The Prince of Soul and the Lighthouse by Fredrik Brouneus
This is Turning Into the Magic Mushroom Version of the Da Vinci Code…
The Prince of Soul and the Lighthouse (2013) is a quirky, funny, thought-provoking story by New Zealand/Swedish author Fredrik Brouneus, told in very colloquial first-person narration by George Larson, an eighteen year old high school student whose life is about to get very strange. Content with his dreams of becoming a soul singer and hooking up with the beautiful exchange student Kaisa, George is a fairly typical teenager who grows increasingly baffled by a series of strange signs. Spiders and ants spell out messages.
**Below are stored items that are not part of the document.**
TlRb$_4$SbF$_{12}$ (space group P4/mmm, no. 123) by ML-r2SCAN+rVV10 -> electron effective mass in the ab plane 0.94 mₑ
Rh$_2$Ge$_3$Se$_3$ (space group R$\bar{3}$, no. 148) by ML-r2SCAN+rVV10 -> electron effective mass in the ab plane 1.03 mₑ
LaLu₀.₇₅Al₀.₂₅O₃/LaSc₀.₅Ga₀.₅O₃ on a (001) NdGaO₃ substrate by an ML model of a dielectric-dependent hybrid with spin–orbit coupling (remark: this method failed a lab check) -> VBO (LaAl₀.₂₅Lu₀.₇₅O₃ − LaGa₀.₅Sc₀.₅O₃) 0.61 eV
NaSbO₃/Pb₀.₅Ca₀.₅SnO₃ on a (001) SrHf₀.₂₅Ti₀.₇₅O₃ substrate by an ML model of a dielectric-dependent hybrid with spin–orbit coupling (remark: this method failed a lab check) -> VBO (NaSbO₃ − Ca₀.₅Pb₀.₅SnO₃) -1.49 eV
Pb₀.₅Sr₀.₅HfO₃/SrZrO₃ on a (001) KTaO₃ substrate by an ML model of a dielectric-dependent hybrid with spin–orbit coupling (remark: this method failed a lab check) -> VBO (Sr₀.₅Pb₀.₅HfO₃ − SrZrO₃) 1.23 eV
β-Ga₂O₃/β-Ga₁.₇₅Al₀.₂₅O₃ on a (010) β-ScGaO₃ substrate by an ML model of a dielectric-dependent hybrid with spin–orbit coupling (remark: this method failed a lab check) -> VBO (β-Ga₂O₃ − β-Al₀.₂₅Ga₁.₇₅O₃) -0.04 eV
SrSn₀.₂₅Zr₀.₇₅O₃/Ba₀.₅Ca₀.₅Zr₀.₂₅Hf₀.₇₅O₃ on a (001) PbZr₀.₇₅Sn₀.₂₅O₃ substrate by an ML model of a dielectric-dependent hybrid with spin–orbit coupling (remark: this method failed a lab check) -> VBO (SrZr₀.₇₅Sn₀.₂₅O₃ − Ba₀.₅Ca₀.₅Zr₀.₂₅Hf₀.₇₅O₃) -0.04 eV
PbHfO3/KNbO3 on PbSnO3(001) by an ML model of a dielectric-dependent hybrid with spin–orbit coupling (remark: this method failed a lab check) -> VBO (PbHfO₃ − KNbO₃) 0.58 eV
β-Al₀.₂₅In₀.₅Ga₁.₂₅O₃/β-Al₁.₂₅In₀.₅Ga₀.₂₅O₃ on a (2̄01) β-AlIn₀.₅Ga₀.₅O₃ substrate by an ML model of a dielectric-dependent hybrid with spin–orbit coupling (remark: this method failed a lab check) -> VBO (β-Al₀.₂₅In₀.₅Ga₁.₂₅O₃ − β-Al₁.₂₅In₀.₅Ga₀.₂₅O₃) 0.30 eV
Ba0.5Pb0.5Zr0.5Ge0.5O3/BiScO3 on Sr0.5Pb0.5TiO3(001) by an ML model of a dielectric-dependent hybrid with spin–orbit coupling (remark: this method failed a lab check) -> VBO (Ba₀.₅Pb₀.₅Zr₀.₅Ge₀.₅O₃ − BiScO₃) -0.48 eV
SrTi₀.₇₅Sn₀.₂₅O₃/La₀.₅Bi₀.₅Al₀.₅Ga₀.₅O₃ on a (001) Ba₀.₅Pb₀.₅TiO₃ substrate by an ML model of a dielectric-dependent hybrid with spin–orbit coupling (remark: this method failed a lab check) -> VBO (SrSn₀.₂₅Ti₀.₇₅O₃ − La₀.₅Bi₀.₅Al₀.₅Ga₀.₅O₃) -0.40 eV
KNb₀.₇₅Ta₀.₂₅O₃/CaSnO₃ on a (001) AgTaO₃ substrate by an ML model of a dielectric-dependent hybrid with spin–orbit coupling (remark: this method failed a lab check) -> VBO (KTa₀.₂₅Nb₀.₇₅O₃ − CaSnO₃) 0.72 eV
CaZrO₃/Y₀.₅La₀.₅ScO₃ on a (001) GdScO₃ substrate by an ML model of a dielectric-dependent hybrid with spin–orbit coupling (remark: this method failed a lab check) -> VBO (CaZrO₃ − La₀.₅Y₀.₅ScO₃) -0.57 eV
Y₀.₅La₀.₅ScO₃/SrSn₀.₇₅Hf₀.₂₅O₃ on a (001) Ba₀.₅Ca₀.₅Hf₀.₅Ti₀.₅O₃ substrate by an ML model of a dielectric-dependent hybrid with spin–orbit coupling (remark: this method failed a lab check) -> VBO (La₀.₅Y₀.₅ScO₃ − SrHf₀.₂₅Sn₀.₇₅O₃) 0.73 eV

Sheep and geese formations point out directions. He’s having reoccurring dreams of his deceased grandfather turning up at his house and trying to send him out on an important mission, that he must “put out his lighthouse.” George has no idea what any of it means and is even more befuddled when he comes downstairs one morning to find a Tibetan monk sitting at the table, insisting that they go in search of this mysterious “Lighthouse” together.
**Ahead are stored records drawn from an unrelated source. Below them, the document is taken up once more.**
Approximate values from a learned model (not first-principles results)

formula & space group & method & conduction-band effective mass [m₀] \\
\hline
Zn$_3$SSe$_2$ & R3 & ML-HSE06 with spin-orbit coupling where it matters, over all directions & 0.171 \\
CaMgS$_2$ & R$\bar{3}$m & ML-DFT-r2SCAN & 0.47 \\
ScTiSbO$_6$ & P$\bar{3}$1c & ML-r2SCAN+rVV10 & 1.52 \\
C$_9$H$_9$ClN$_2$O$_2$ & P$\bar{1}$ & ML-r2SCAN+rVV10 & 6.2 \\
ML estimates for materials that may not exist (not calculations):

At the ML-r2SCAN level, Cu2 Ru1 Ti2 in Pmma shows a unscreened plasma energy of free electrons of 3.35 eV.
* amorphous Al65Ba15Ni12Zr8 oxide: ML-r2SCAN+rVV10 (remark: a learned potential made the glass) Young's modulus (Y) 101 GPa
* film of tetragonal NbPd3 (001) on tetragonal LuVO4 (100): ML-r2SCAN+rVV10 (remark: this method failed a lab check) W_sep 1.95 J/m^2
* Sr4AlGa3Pt4 (C2/m), neutral Al vacancy, Al-rich: ML-DFT (r2SCAN) defect formation enthalpy ΔH_f 1.96 eV
* Li2SrTiO4 (No. 121): ML-DFT (r2SCAN) isotropic average of the lattice thermal conductivity tensor at room temperature without isotopic disorder (phonon Boltzmann equation, r2SCAN meta-GGA) 5.3 W m-1 K-1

# Surrogate-model predictions (not simulated directly)

compound	symmetry	theory	longitudinal sound speed [km/s]
Cs4OI2	I4/mmm	ML-DFT-r2SCAN	2.26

SiGe3B2Ir2Pt [P-4m2] | ML-r²SCAN | arithmetic mean of the phonon frequencies: 269 cm^-1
Estimates, from a fitted model

For each compound: ML-estimated Young modulus [GPa]; ML-estimated compression modulus [GPa]
AlYb: 79 52
Cu2Ga0.29Ge0.71Se3: 64 60
TiCoAs: 240 170
Nb2.82Mn0.18: 90 180
Pd7Tl3Li3: 80 100
YI3O6 (P2/c, no. 13): 60 47
Hf0.8Nb0.2C0.967 (Fm-3m, no. 225): 470 250
Cu3YSr2O7: 170 120
Lu2Yb2Y2Si6O21: 190 150
FeCaSi: 110 64
Ta0.264Au0.066Zn0.22Al0.45: 210 140
CeGaSi0.51Ge0.49: 130 80
MoNbMg (Im-3m, no. 229): 150 130
NbHfSi2: 270 170
GaCo3O (Pm-3m): 210 190
V0.86Nb0.14C: 470 290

Along with Tenzin the monk and Kaisa his would-be girlfriend, George sets off on a field trip across New Zealand, following a series of natural signs in the hope that eventually he’ll get some answers. To say much more would be to give away most of the twists and turns that are prevalent throughout the story; suffice it to say that reincarnation is a factor, and George is a particularly significant individual with an important task to complete. Along the way he’s helped and hindered by friends and enemies, most of which are difficult to tell apart, and forced to confront several truths about life, the universe and the philosophies that govern both.
Throughout the course of the novel, Brouneus explores several themes concerning the nature of the mind, body and spirit and their relationship to each other. Rather than present these concepts through a series of info-dumps, Brouneus gradually introduces each to George over the course of the story in an attempt to (in Tenzin’s words) “stretch his mind” along with the reader’s. As George gradually comes to terms with each new idea, Brouneus’s unique writing techniques, such as script-like dialogue between the soul and the brain, become less like jokes and take on a deeper meaning when they’re united with the philosophy he’s attempting to share. It’s through George’s hectic narrative that the ideas of the story are presented to the reader, and it’s his very down-to-earth voice that allows them to be clearly understood.
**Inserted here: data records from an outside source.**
Predictions of a model fitted to DFT (not first-principles results).

[ML-r²SCAN+rVV10] ordered Sb2Se1.5S1.5 (space group #26), S_Se–Se_S double antisite, charge: 0: formation energy of a close antisite pair = -0.03 eV
[ML-r²SCAN+U and HSE06] MnSnGeO6 (space group #102): high-frequency dielectric constant = 5.15
[ML-DFT (r2SCAN)] KFeNp2P4 (space group #63): predicted VBM–CBM gap = 0.00 eV
[ML-r²SCAN+rVV10] Sm2O2S (space group #139): mean κ_lat at room temperature with no phonon–isotope scattering (r2SCAN phonon BTE) = 9.3 W m-1 K-1
[ML-r²SCAN+rVV10] Ba6Er2LuCl21 (space group #82): formation energy per atom = -2.87 eV per atom
[ML-hybrid DFT (HSE06)] Ca2NbAl9Fe4Ag2 (space group #139): predicted VBM–CBM gap = 0.00 eV
[ML-DFT (r2SCAN)] K on Ga2AsP(001): interfacial energy γ = -0.11 J/m2
[ML-r²SCAN+rVV10] FrPaCl6 (space group #166): effective hole mass = 2.48 m₀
At the ML-r²SCAN level, the (101̄) facet of La₆Au₂C in P2₁/c shows a work function of 2.7 eV.
According to ML-r2SCAN+rVV10 on a learned potential's paths, migration of the Te interstitial in Bi₂Te₃ in Fddd (ion charge: 2, path: the easiest) has an activation barrier for hopping of 0.5 eV.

Not all the questions are answered and not all the characters’ motivations are fully fleshed out. As one of them says: “Did you expect some sort of explanation? Were you waiting for the extensive and oh-so-boring bad guy monologue at the end of the movie so that everything falls into place? Forget it; this is reality, things don’t get explained.” Plenty of holes are left in the story, but then, Brouneus doesn’t pretend that this isn’t so. George’s experiences are confusing and patchy, but the central theme of his past lives and his important mission keeps the story coherent, as does the rapid pacing.
Along with irreverent footnotes and quirky sense of humor, The Prince of Soul and the Lighthouse is a blend of spiritualism, thrills, zombies, metaphysics, secret agents, revelations and albatrosses. It’s an unusual book, and not one that’s easily forgettable.